◆ **TEXT FOR ANALYSIS**:

========================================================================

The introduction of new coach Kristen Veal as well as notable additions in Rebecca Pizzey, Rae Burrell, Sherrie Calleia, Dekeiya Cohen and Emilee Whittle-Harmon means the squad is vastly different from last season.

Speaking to media at the WNBL 2022/23 season launch, young star Jade Melbourne explained their approach to the upcoming season.

“Last year was disappointing, you don’t love to work and make a finals position to have it taken away from you,” Melbourne told The Inner Sanctum.

“We have so many fresh faces and we are creating a new identity, so I feel like some of us from last season take that little bit of unfinished business into this season. But it’s a new group, so we are creating a new legacy [with] a new coach, what’s done is done and we are focusing on season 2022/23.”

She also speaks about the expectations of the team ahead of the season. Expecting to be underestimated the Capitals hope to prove everyone wrong.

“Being a fresh group we have gone in [and] everyone feels like a bit of an underdog in our team, which is great,” Melbourne said.

“We fly under the radar which we don’t mind, we have plenty of good people [and] some really good athletes.

========================================================================

◆ **PROBLEM**:
Check the three statements here against the text about the Capitals' squad and say whether each one agrees with it. For each, please answer yes or no and quote the deciding words exactly.
(a) The squad is almost the same as last season.
(b) Melbourne spoke to media at the WNBL 2022/23 season launch.
(c) Melbourne said the team minds flying under the radar.

◆ **THE DATA**:
========================================================================

crystal & symmetry & case & theory & remark & result \\
\hline
BaSb$_{2}$Te$_{4}$ & Fdd2 & - & ML-r²SCAN+rVV10 & without LO-TO splitting & highest phonon wavenumber at q = 0 (without LO–TO splitting) 168 1/cm \\
potassium tantalum telluride K$_{3}$TaTe$_{4}$ & P-43m & (100) surface, from the bulk band edges & ML-hybrid DFT (HSE06) & - & IP 4.80 eV \\
film of Al(111) on FeB-structured TiSi(001) & - & - & ML-r²SCAN+rVV10 & this method failed a lab check & interface separation energy 2.29 J/m^2 \\
Bi4SeO5 & C2/m & (001) surface, from the bulk band edges & ML-r²SCAN+rVV10 & - & IP 5.17 eV \\
titanium tungsten arsenide TiWAs$_{4}$ & Cm & (001) surface & ML-DFT (r2SCAN) & - & workfunction 5.04 eV \\
chromium tantalum oxide CrTa$_{2}$O$_{3}$ & P4/mmm & (100) surface & ML-RPBE & - & RPBE-calculated hydrogen adsorption energy ΔE_H* -0.50 eV \\
Im-3m V(110) on P63mc CdSe(10-10) & - & - & ML-r²SCAN+rVV10 with HSE06 band edges & this method failed a lab check & electron injection barrier -0.17 eV \\
CaVO3Br & Pnma & - & ML-DFT (r2SCAN) & - & m$_{e}$* 4.7 m0 \\
Pb$_{3}$Ga$_{3}$Ge$_{2}$AsO$_{14}$ & P321 & Pb diffusion via vacancies, ion charge: 2, path: the easiest & ML-r²SCAN on a learned potential's paths & - & migration energy 1.71 eV \\
thallium lead iodide Tl$_{6}$PbI$_{8}$ & P3$_{2}$ & - & ML-r²SCAN+rVV10 & - & m$_{h}$* 0.90 m0 \\
Tl$_{2}$GeSe$_{4}$ (100) & Pnma & - & ML-DFT (r2SCAN) & - & IP 5.30 eV \\
potassium lead yttrium bromide KPbYBr$_{6}$ & P-31c & - & ML-r²SCAN+rVV10 & - & m$_{h}$* 7.0 m0 \\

========================================================================

◆ **YOUR RESPONSE**:
(a) No: "the squad is vastly different from last season"
(b) Yes: "Speaking to media at the WNBL 2022/23 season launch, young star Jade Melbourne explained their approach to the upcoming season."
(c) No: "We fly under the radar which we don’t mind"